■ What to produce
In the blog post about fleshing out The Bone Dragon, how many words long was the first draft?

[Opening Provided passage section]

Fleshing out the bone

dragon engraving

If it really is a good idea to be average, what do you do when your book is the wrong length?

From working as an editor as well as a writer, my impression is that most writers have problems with being too wordy rather than writing drafts that are too short. What’s your experience as a writer?

My books are never too short. I’ve got whole systems for reducing flabby, waffle-y first drafts to a reasonable size (I’ll be blogging about this on my general author site), but I’ve never needed to ponder the problem of a book that was too short… until The Bone Dragon.

It’s baffling. The idea is a great big enormous one: definitely an idea that deserves a full novel. And yet my first draft was a measly 50,000 words. In finished form, it’s still shy of 70K. Where did all the words go? Are they hiding behind each other? Bunched up in terror of my red pen? I keep hitting ‘word count’ and still the numbers remain the same. How can this be?

Editing my way through the first draft, I kept my eyes peeled for where I’d somehow missed out 50 pages’ worth of plot. But there weren’t any notes in place of whole scenes yet to be written: not a [[ ******** add scene about Jane and Uncle Ben here *********]] in sight. On the positive side, it was my best ever first draft. Everything in it needed to be there. The plot was tight, and I’d got just the right number of major and minor characters (a major plus since I have a tendency to over-populate my books with unnecessary characters).

One key thing stood out as I pondered my word count conundrum: people weren’t going be more inclined to enjoy the book if I set about shoe-horning in unneeded material simply to make it longer.  And yet agents and publishers would probably turn their noses up at a 50K novel.

After much tea and chocolate and squishing of my cat (is purring not the most wonderful invention ever?), I took a deep breath and sent the manuscript off to my handful of ‘first readers’: colleagues, fellow writers and literary-minded friends who are willing to be honest but kind about my work.

Worries over the length aside, I was anxious that I’d written a book that was ‘just for me’. Now there’s nothing wrong with that, but it is important to know when you’ve got a book that you should keep to yourself to be enjoyed by the light of your bedside lamp alone. Some books really shouldn’t see the wider light of day. I try to be honest with myself about work that falls into this category, but I really didn’t know about The Bone Dragon, so I asked my first readers two key questions:

  1. Do you like it? Will other people like it?
  2. Do you feel anything is missing or not fully fleshed out?

I got my answers surprisingly quickly (I’m sure the length helped!). The answer to question 1 was a surprising ‘yes’ all round. I’d been sure at least one of my first readers would hate it and another just wouldn’t get it, but that wasn’t how it played out. So far so good.

Even better, rather than just saying nice, generic things (almost always a sign that people don’t actually like what you’ve shown them but don’t want to say so) my lovely first readers had very strong opinions about aspects of the book that weren’t clear and, best of all, things they wanted to hear more about! Oh frabjous day!

[Closing Provided passage section]
[Opening Source data section]

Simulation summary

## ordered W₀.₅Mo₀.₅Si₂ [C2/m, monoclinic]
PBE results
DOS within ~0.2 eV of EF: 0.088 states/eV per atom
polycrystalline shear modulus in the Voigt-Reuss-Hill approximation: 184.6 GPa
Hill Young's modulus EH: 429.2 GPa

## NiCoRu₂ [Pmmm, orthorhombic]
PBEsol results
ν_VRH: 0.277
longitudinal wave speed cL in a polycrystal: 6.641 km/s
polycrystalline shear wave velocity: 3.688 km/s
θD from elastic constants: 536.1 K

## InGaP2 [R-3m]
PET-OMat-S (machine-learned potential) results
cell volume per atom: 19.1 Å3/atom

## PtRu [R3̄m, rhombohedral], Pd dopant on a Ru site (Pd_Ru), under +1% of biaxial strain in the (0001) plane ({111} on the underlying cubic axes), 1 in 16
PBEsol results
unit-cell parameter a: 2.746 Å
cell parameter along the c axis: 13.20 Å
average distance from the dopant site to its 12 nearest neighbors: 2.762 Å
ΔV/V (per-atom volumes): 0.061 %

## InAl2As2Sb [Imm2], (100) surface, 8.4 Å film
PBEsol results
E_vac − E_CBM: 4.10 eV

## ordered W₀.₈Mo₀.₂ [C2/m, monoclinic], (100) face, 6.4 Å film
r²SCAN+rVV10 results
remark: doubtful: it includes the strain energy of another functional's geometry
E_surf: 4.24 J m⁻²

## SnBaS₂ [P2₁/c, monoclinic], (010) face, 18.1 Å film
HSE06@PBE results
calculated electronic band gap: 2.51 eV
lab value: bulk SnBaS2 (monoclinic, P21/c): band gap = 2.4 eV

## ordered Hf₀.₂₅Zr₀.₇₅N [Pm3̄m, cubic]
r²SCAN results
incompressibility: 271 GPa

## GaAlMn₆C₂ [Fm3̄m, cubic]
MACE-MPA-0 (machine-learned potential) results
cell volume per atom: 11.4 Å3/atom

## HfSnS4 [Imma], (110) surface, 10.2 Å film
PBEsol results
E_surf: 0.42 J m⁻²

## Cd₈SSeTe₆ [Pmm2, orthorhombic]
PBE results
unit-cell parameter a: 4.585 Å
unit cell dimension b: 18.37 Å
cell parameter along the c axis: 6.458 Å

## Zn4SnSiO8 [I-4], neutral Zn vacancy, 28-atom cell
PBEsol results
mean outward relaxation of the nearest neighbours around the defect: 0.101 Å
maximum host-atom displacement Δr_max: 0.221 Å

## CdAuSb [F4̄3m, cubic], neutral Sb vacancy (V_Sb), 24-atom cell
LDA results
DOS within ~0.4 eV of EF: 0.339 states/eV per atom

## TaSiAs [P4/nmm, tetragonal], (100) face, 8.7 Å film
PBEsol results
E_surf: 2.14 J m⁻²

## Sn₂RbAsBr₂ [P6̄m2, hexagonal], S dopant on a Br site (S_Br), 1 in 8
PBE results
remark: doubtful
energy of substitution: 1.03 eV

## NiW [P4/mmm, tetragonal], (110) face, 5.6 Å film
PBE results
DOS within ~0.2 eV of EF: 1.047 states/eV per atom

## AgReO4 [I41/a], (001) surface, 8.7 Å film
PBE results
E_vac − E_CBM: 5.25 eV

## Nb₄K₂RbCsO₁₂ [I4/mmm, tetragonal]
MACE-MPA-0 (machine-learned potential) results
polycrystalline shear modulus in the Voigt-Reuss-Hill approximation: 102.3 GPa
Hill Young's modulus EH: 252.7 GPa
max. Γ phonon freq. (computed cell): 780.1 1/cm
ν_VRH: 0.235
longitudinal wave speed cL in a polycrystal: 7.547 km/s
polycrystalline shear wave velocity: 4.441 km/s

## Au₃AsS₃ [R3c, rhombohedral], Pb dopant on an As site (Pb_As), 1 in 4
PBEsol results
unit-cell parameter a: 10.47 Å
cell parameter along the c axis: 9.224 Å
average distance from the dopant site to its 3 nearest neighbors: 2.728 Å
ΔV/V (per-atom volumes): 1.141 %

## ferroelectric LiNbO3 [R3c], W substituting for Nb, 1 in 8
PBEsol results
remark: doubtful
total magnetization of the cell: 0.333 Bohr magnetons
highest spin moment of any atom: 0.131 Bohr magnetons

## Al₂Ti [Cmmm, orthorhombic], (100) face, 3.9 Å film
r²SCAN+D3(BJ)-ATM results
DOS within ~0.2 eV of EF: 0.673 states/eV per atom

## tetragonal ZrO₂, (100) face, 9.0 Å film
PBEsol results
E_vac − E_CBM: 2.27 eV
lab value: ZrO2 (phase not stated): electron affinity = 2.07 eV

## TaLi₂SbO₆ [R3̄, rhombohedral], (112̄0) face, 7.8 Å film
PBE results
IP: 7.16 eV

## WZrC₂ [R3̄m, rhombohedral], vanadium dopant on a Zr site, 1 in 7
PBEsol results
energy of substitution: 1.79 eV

[Closing Source data section]
[Opening Source data section]

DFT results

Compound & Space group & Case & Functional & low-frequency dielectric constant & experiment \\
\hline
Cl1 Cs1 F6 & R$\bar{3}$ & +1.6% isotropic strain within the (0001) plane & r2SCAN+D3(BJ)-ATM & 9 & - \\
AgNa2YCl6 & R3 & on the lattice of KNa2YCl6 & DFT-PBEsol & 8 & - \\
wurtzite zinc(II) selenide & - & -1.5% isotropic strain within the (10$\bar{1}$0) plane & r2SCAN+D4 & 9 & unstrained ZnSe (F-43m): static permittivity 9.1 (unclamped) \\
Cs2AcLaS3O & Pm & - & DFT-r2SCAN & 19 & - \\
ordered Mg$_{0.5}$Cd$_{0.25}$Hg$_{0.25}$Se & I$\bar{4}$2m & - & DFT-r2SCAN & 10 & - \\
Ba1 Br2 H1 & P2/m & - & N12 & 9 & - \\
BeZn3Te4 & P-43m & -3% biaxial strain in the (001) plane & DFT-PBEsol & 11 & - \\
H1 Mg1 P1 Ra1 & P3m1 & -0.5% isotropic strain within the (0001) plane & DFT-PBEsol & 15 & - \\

[Closing Source data section]
[Opening Source data section]

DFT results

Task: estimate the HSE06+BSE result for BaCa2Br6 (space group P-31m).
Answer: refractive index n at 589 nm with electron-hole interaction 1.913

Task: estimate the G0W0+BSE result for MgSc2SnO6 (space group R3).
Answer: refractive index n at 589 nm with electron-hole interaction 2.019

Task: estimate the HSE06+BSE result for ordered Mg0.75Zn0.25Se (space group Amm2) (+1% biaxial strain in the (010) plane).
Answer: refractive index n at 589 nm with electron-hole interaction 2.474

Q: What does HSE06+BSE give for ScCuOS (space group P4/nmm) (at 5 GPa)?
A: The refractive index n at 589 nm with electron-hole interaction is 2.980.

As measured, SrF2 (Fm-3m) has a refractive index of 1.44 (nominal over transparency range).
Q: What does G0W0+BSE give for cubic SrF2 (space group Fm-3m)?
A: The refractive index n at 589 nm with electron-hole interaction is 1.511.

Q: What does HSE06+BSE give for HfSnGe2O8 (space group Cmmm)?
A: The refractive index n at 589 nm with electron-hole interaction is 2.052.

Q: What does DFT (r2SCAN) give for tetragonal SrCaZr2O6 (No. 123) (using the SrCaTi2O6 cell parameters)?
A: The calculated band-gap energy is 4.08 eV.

[Closing Source data section]

■ Written solution
50,000 words